When I copy files from an ext3 partition to a fat32 one using cp:

cp -R /ext3/stuff /fat32/partition/

I get invalid argument messages for all files with colons and question marks in.

Is there any way to get cp to strip out the invalid characters for the target filesystem?

edit: I've checked through cp's options again, and unless I'm being stupid, there's nothing in there. I'm sure I could write a script, but it feels like there should be a cleaner solution!

mo-seph

Posted 2010-08-19T19:44:54.973

Reputation: 253

Answers

10

The usual suspects when you want complex copies or renames are GNU cp, zmv from zsh, rsync and pax (or cpio). There's no rename feature in cp, nor (I think) in rsync. While zmv can rename, this doesn't mesh well with recursive copies. But pax can do it:

cd /ext3
pax -rw -s '/[*?:]/_/gp' stuff /fat32/partition

This changes each *?: to _. Warning: minimally tested. If there are collisions, whichever file is copied last wins.

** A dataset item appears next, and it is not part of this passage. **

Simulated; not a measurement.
{"formula": "La3AgIn3Ge2", "space_group": "P-62m", "property": "electric field gradients and quadrupole couplings", "method": {"name": "r²SCAN", "program": "dft", "known_error": "In our tests on 74 crystals, 83 quadrupole couplings of various elements lay typically 10% from the measured ones, and within 25% four times in five, though small ones can be far off."}, "notes": ["The gradients are for atoms at rest. Vzz is the tensor's principal value of largest size. A coupling is the size of eQVzz/h, for the isotope's tabulated quadrupole moment Q (Stone, IAEA, INDC(NDS)-0833, 2021).", "Spin–orbit coupling is left out, which can move the gradients at and beside In. In our tests it moved some heavy elements' by next to nothing, and Bi's in Bi₂Se₃ by over half."], "caution": "Some of these results are doubtful; see the notes after them.", "values": {"sites": {"La": {"Vzz_1e21_V_per_m2": 4.79, "asymmetry": 0.27, "isotope": "139La", "quadrupole_coupling_size_MHz": 23.9, "highest_NQR_line_MHz": 5.08}, "Ag": {"Vzz_1e21_V_per_m2": -3.55, "asymmetry": 0.0}, "In": {"Vzz_1e21_V_per_m2": -7.79, "asymmetry": 0.44, "Vzz_axis": "along c", "isotope": "115In", "quadrupole_coupling_size_MHz": 145, "highest_NQR_line_MHz": 23.9}, "Ge": {"Vzz_1e21_V_per_m2": -13.4, "asymmetry": 0.0, "isotope": "73Ge", "quadrupole_coupling_size_MHz": 63.4, "highest_NQR_line_MHz": 10.6}}}, "structure": {"cell": {"a": 7.656, "c": 4.542}, "sites": [["La", "3f", 0.4117, 0, 0], ["Ag", "1a", 0, 0, 0], ["In", "3g", 0.7576, 0, 0.5], ["Ge", "2d", "1/3", "2/3", 0.5]], "relaxed_in": "r²SCAN", "starting_structure": "a guess, made by putting other elements into a known structure and scaling its cell"}, "ground_state": {"method": "r²SCAN", "program": "dft", "energy_above_hull_meV_per_atom": 14, "magnetic_order": "none"}, "notes_on_the_results": {"notes": ["By Löwdin's projections, In's p orbital along the axis of Vzz holds 0.86 electrons, and the two across it 0.66 each on average. These counts move charge from anions to cations, so they compare only between sites with like neighbours, and to about 0.03 electron. In our tests such counts followed large changes of a gradient, but not always those of about 10%.", "At La, Ag and Ge, a coarser mesh of k-points may change the gradient by up to a quarter, or by 0.04 × 10²¹ V/m² where it is small."]}, "run_times": {"this_property": ["r²SCAN single point with electric field gradients (9 atoms, 2,178 k-points): 25 s on 16 vCPUs (AMD EPYC).", "r²SCAN single point with electric field gradients (9 atoms, 1,134 k-points): 55 s on 4 vCPUs (AMD EPYC).", "r²SCAN single point (9 atoms, 539 k-points): 34 s on 4 vCPUs (AMD EPYC).", "Together these used 13 vCPU-minutes."]}}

Gilles 'SO- stop being evil'

Posted 2010-08-19T19:44:54.973

Reputation: 58 319

Nice - haven't used pax before. Thanks for putting me on to it. – mo-seph – 2010-08-19T21:45:41.203

1Backslash also makes problems to vfat. Include it in the regexp as well. Thanks! – lzap – 2011-11-18T09:50:03.550

The full list according to http://support.grouplogic.com/?p=1607 is: / ? < > \ : * | ” ^. Also it cannot end with space or dot and some names are reserved. Mtools manpage gives even bigger list: , ; : ? + * = [ ] < > ' " \ / |

– dhill – 2012-03-29T14:30:21.803

And a different note and for people having the same issue as me: pax does not support using -s in combination with the update command -u. I.e. it will always copy renamed files again even if they already exist. It took me hours to find out about that.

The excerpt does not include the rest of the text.